It’s been a little over a year since Bell Canada re-branded their satellite TV service, changing the name form Bell ExpressVu to simply Bell TV, as part of an over-all corporate re-branding. At the time Bell’s President and CEO, George Cope, said of the new brand, “it’s a straightforward and customer-focused brand that directly supports the Bell team’s goal: To be recognized by customers as Canada’s leading communications company.” It’s also a classic example of a company completely misunderstanding branding to its great expense.
In 2008/09 Bell put millions into a new logo, new ad spots and new names for a handful of its business units. But they didn’t actually change the brand at all. That’s because the brand is the total experience of dealing with your company; not just the colour of the drapes. Customer perceptions of your company will not shift if your customers’ experience doesn’t.
And if my recent experience with Bell TV (nee ExpressVu) is any indication, Bell’s customer experience hasn’t changed, at least not for the better.
Without wanting this to turn into a personal whinge about a bad experience, here’s a quick outline of what happened when I tried to upgrade my existing Bell TV service to HD:
- It took 4 calls to get a sales rep who could accurately explain the packaging and pricing of Bell TV HD channels.
- Bell Store staff emphatically assured me that no upgrade to my dish would be required; a service call and a dish upgrade was in fact required.
- There was no online support information that describes the process and the technical requirements for upgrading to HD.
- Out of 4 attempts, the online self-service tool for upgrading programming was unavailable.
- When the online self-service tool was available, it would have cost 300 percent more to upgrade programming online than it did over the phone.

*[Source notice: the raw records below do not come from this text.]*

Computed values

When cubic FeNi$_2$O$_4$ (iron nickel oxide) (space group Fd-3m, No. 227) (biaxially strained by +1% in the (001) plane) is calculated with WC (remark: doubtful), the electronic DOS in a window of about ±0.4 eV centered on the Fermi energy is 0.765 states/eV per atom, the strain energy per atom is 0.552 meV atom⁻¹ and the average in-plane stress (tensile positive) is 1.086 GPa.
When In3Cu5O4 (space group Cm) (-1% biaxial strain in the (010) plane) is calculated with LDA (remark: doubtful: the average over energy may be far from the value at the Fermi level itself, and can even change the other way), the electronic DOS in a window of about ±0.4 eV centered on the Fermi energy is 0.192 states/eV per atom.
When Ru2P (space group Pnma) (+1% biaxial strain in the (001) plane, other dimensions held) is calculated with GGA-PBEsol, the electronic DOS in a window of about ±0.4 eV centered on the Fermi energy is 0.917 states/eV per atom, the strain energy per atom is 4.643 meV atom⁻¹ and the average in-plane stress (tensile positive) is 5.643 GPa.
We ran LDA on orthorhombic Co-Ni compound CoNi (space group Imma, No. 74) and found that its electronic DOS in a window of about ±0.4 eV centered on the Fermi energy is 1.142 states/eV per atom, its spin polarisation of the electronic states near the Fermi level is -72.79 % and its maximum local spin moment is 1.700 μ_B. Experiment gives CoNi (Fm-3m) an ordered moment of 1.8 μB (for Co, neutron diffraction).
When hexagonal HfZr$_2$N$_3$ (hafnium zirconium nitride) (space group P-6m2, No. 187) (biaxially strained by +1% in the (0001) plane) is calculated with SCAN, the electronic DOS in a window of about ±0.4 eV centered on the Fermi energy is 0.227 states/eV per atom.
We ran GGA-PBEsol on monoclinic ordered PdGe$_{0.125}$Si$_{0.875}$ (space group Cm, No. 8) and found that its electronic DOS in a window of about ±0.4 eV centered on the Fermi energy is 0.272 states/eV per atom.
When orthorhombic PtSi (space group Pnma) is calculated with LDA, the electronic DOS in a window of about ±0.4 eV centered on the Fermi energy is 0.244 states/eV per atom.
When monoclinic TiNbAs$_2$Cl$_2$ (space group P2/m, No. 10) is calculated with r²SCAN, the electronic DOS in a window of about ±0.4 eV centered on the Fermi energy is 0.475 states/eV per atom.
When cubic Ba (barium) (space group Im-3m, No. 229) is calculated with GGA-PBEsol, the electronic DOS in a window of about ±0.4 eV centered on the Fermi energy is 1.393 states/eV per atom, the free-carrier plasma energy averaged over all directions is 3.027 eV and the product of resistivity and electron mean free path, averaged over directions is 22.87 10⁻¹⁶ Ω m².
When orthorhombic Cr$_2$MoO$_9$ (chromium molybdenum oxide) (space group Cmmm, No. 65) is calculated with PW91, the electronic DOS in a window of about ±0.4 eV centered on the Fermi energy is 0.331 states/eV per atom.
When monoclinic ordered Sn$_{0.5}$Ge$_{0.5}$Se$_2$ (space group P2$_1$/c, No. 14) is calculated with LDA (remark: doubtful), the electronic DOS in a window of about ±0.4 eV centered on the Fermi energy is 0.265 states/eV per atom.
When orthorhombic Ca-In compound Ca$_2$In (space group Pnma, No. 62) (+2% (001) biaxial strain, out-of-plane dimension fixed) is calculated with GGA-PBEsol, the electronic DOS in a window of about ±0.4 eV centered on the Fermi energy is 0.789 states/eV per atom, the strain energy per atom is 4.812 meV atom⁻¹ and the average in-plane stress (tensile positive) is 1.315 GPa.
We ran GGA-PBEsol on SrLiSn (space group P63/mmc) (+1.5% biaxial strain in the (0001) plane, other dimensions held) (remark: doubtful) and found that its electronic DOS in a window of about ±0.4 eV centered on the Fermi energy is 0.218 states/eV per atom.
When monoclinic Hf$_6$TaNbC$_8$ (hafnium tantalum niobium carbide) (space group C2/m, No. 12) (biaxially strained by -3% in the (001) plane) is calculated with GGA-PBEsol, the electronic DOS in a window of about ±0.4 eV centered on the Fermi energy is 0.225 states/eV per atom, the strain energy per atom is 43.41 meV atom⁻¹ and the average in-plane stress (tensile positive) is -19.71 GPa.
We ran GGA-PBEsol on tetragonal Hf$_3$Zr$_4$C$_2$N$_5$ (space group I4mm, No. 107) (biaxially strained by -0.8% in the (001) plane) and found that its electronic DOS in a window of about ±0.4 eV centered on the Fermi energy is 0.262 states/eV per atom, its strain energy per atom is 3.194 meV atom⁻¹ and its average in-plane stress (tensile positive) is -5.353 GPa.
We ran GGA-PBEsol on orthorhombic CdCoO$_2$ (cadmium cobalt oxide) (space group Pmc2$_1$, No. 26) (collinear AFM, moments changing sign from one (001) plane to the next) (remark: doubtful) and found that its electronic DOS in a window of about ±0.4 eV centered on the Fermi energy is 0.627 states/eV per atom and its ΔE vs. the FM-initialized calculation is 9.30 meV per Co atom.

First-principles data

1. orthorhombic SrAlGaTe$_4$ (I222, no. 23): r2SCAN+D3(BJ) orientationally averaged electronic relative permittivity ε$_r$,∞ 7.366, long-wavelength index of refraction (isotropic average) 2.714
2. monoclinic Cd$_4$S$_3$Se (Cm, no. 8): PBEsol (remark: doubtful) orientationally averaged electronic relative permittivity ε$_r$,∞ 6.640, long-wavelength index of refraction (isotropic average) 2.577; vs observed: CdSe0.25S0.75 (alloy, P63mc): refractive index 2.32 (film, transmission)
3. monoclinic LiTa$_2$NbO$_8$ (C2, no. 5): r2SCAN orientationally averaged electronic relative permittivity ε$_r$,∞ 4.865, long-wavelength index of refraction (isotropic average) 2.206
4. hexagonal Ba$_3$Ca$_3$Sr$_2$Ta$_4$O$_{18}$ (P-6, no. 174): SG4 orientationally averaged electronic relative permittivity ε$_r$,∞ 3.826, long-wavelength index of refraction (isotropic average) 1.956, birefringence n$_∥$ − n$_⊥$ relative to the optic axis -0.127
5. BaSr2CaO4 (P4/mmm): PBEsol orientationally averaged electronic relative permittivity ε$_r$,∞ 4.003, long-wavelength index of refraction (isotropic average) 2.001, birefringence n$_∥$ − n$_⊥$ relative to the optic axis 0.000
6. monoclinic Cs$_4$Au$_2$HCl (P2/m, no. 10): PBEsol orientationally averaged electronic relative permittivity ε$_r$,∞ 3.499, long-wavelength index of refraction (isotropic average) 1.870
7. triclinic PbB$_2$ZrS$_5$O (P1, no. 1): PBEsol orientationally averaged electronic relative permittivity ε$_r$,∞ 8.358, long-wavelength index of refraction (isotropic average) 2.891
8. triclinic Ca$_2$Zn$_3$CdSe$_4$Te$_2$ (P1, no. 1): r2SCAN+D3(BJ) orientationally averaged electronic relative permittivity ε$_r$,∞ 6.530, long-wavelength index of refraction (isotropic average) 2.555
9. In2GaAlP4 (I-4): r2SCAN orientationally averaged electronic relative permittivity ε$_r$,∞ 8.948, long-wavelength index of refraction (isotropic average) 2.991
10. orthorhombic BaO$_4$I$_2$ (Ccce, no. 68): r2SCAN orientationally averaged electronic relative permittivity ε$_r$,∞ 3.926, long-wavelength index of refraction (isotropic average) 1.981
11. AlGaIn2N4 (No. 7): r2SCAN+D3(BJ)-ATM orientationally averaged electronic relative permittivity ε$_r$,∞ 5.895, long-wavelength index of refraction (isotropic average) 2.428
12. CsAlBiH (P3m1): r2SCAN (remark: doubtful) orientationally averaged electronic relative permittivity ε$_r$,∞ 8.216, long-wavelength index of refraction (isotropic average) 2.866
13. Mg3ZnSi2S8 (R-3m): PBEsol (remark: doubtful) orientationally averaged electronic relative permittivity ε$_r$,∞ 6.763, long-wavelength index of refraction (isotropic average) 2.600
14. monoclinic Ag$_2$SnPbBr$_6$ (Cm, no. 8), biaxial ε$_∥$ = +1%, (001) plane: PBEsol orientationally averaged electronic relative permittivity ε$_r$,∞ 4.690, long-wavelength index of refraction (isotropic average) 2.166
15. monoclinic YScGe$_2$O$_7$ (C2, no. 5): r2SCAN+D3(BJ) orientationally averaged electronic relative permittivity ε$_r$,∞ 3.468, long-wavelength index of refraction (isotropic average) 1.862
16. gahnite (ZnAl$_2$O$_4$): r2SCAN orientationally averaged electronic relative permittivity ε$_r$,∞ 3.223, long-wavelength index of refraction (isotropic average) 1.795, birefringence n$_∥$ − n$_⊥$ relative to the optic axis 0.000; vs observed: refractive index 1.8 (gahnite, at 589 nm)
17. triclinic BaAl$_2$SiSe$_6$ (P1, no. 1): r2SCAN+D3(BJ)-ATM orientationally averaged electronic relative permittivity ε$_r$,∞ 5.450, long-wavelength index of refraction (isotropic average) 2.335
18. Ca2ThTeS3 (Amm2): r2SCAN+D3(BJ)-ATM orientationally averaged electronic relative permittivity ε$_r$,∞ 5.446, long-wavelength index of refraction (isotropic average) 2.334
19. trigonal Mg$_2$Cd$_2$SSe$_3$ (P3m1, no. 156): PBEsol (remark: doubtful) orientationally averaged electronic relative permittivity ε$_r$,∞ 5.742, long-wavelength index of refraction (isotropic average) 2.396
20. CsAuTe3 (C2/c): PBEsol (remark: doubtful) orientationally averaged electronic relative permittivity ε$_r$,∞ 16.73, long-wavelength index of refraction (isotropic average) 4.090
21. tetragonal LiAgAl$_2$S$_4$ (I-42m, no. 121): PBEsol orientationally averaged electronic relative permittivity ε$_r$,∞ 5.221, long-wavelength index of refraction (isotropic average) 2.285, birefringence n$_∥$ − n$_⊥$ relative to the optic axis 0.043
22. tetragonal AgZnAsO$_4$ (I-4, no. 82), biaxial ε$_∥$ = +1.5%, (001) plane: HLE16 orientationally averaged electronic relative permittivity ε$_r$,∞ 2.763, long-wavelength index of refraction (isotropic average) 1.662, birefringence n$_∥$ − n$_⊥$ relative to the optic axis -0.047
23. CsHgBrI2 (P21/m): PBEsol orientationally averaged electronic relative permittivity ε$_r$,∞ 4.047, long-wavelength index of refraction (isotropic average) 2.012
24. CuInGeS4 (I-4), +2% biaxial strain in the (100) plane: PBEsol (remark: doubtful) orientationally averaged electronic relative permittivity ε$_r$,∞ 7.930, long-wavelength index of refraction (isotropic average) 2.816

If this is at all a typical experience, then a multi-million dollar re-branding exercise has been undone by an unwillingness to spend a fraction of that upgrading the real brand — the customer experience.
Leaving the training issue aside — and I definitely appreciate the challenges of training a global outsourced workforce of thousands — it would have taken a relatively trivial investment to upgrade Bell’s online self-service systems to a point where this experience would have gone the other way.
How much would it cost to create online self-help guides to walk consumers through the process of doing common tasks (there must be hundreds of customers a week upgrading to HD)? How much would it cost to offer a discount — rather than a high premium — for upgrading programming online?
Not much. Less than $100K, for sure.
It just takes a shift in the mindset of brand marketers to realize that a brand is more than an ad campaign and a logo. A brand is the customer experience, and more and more that means the brand is the online user experience.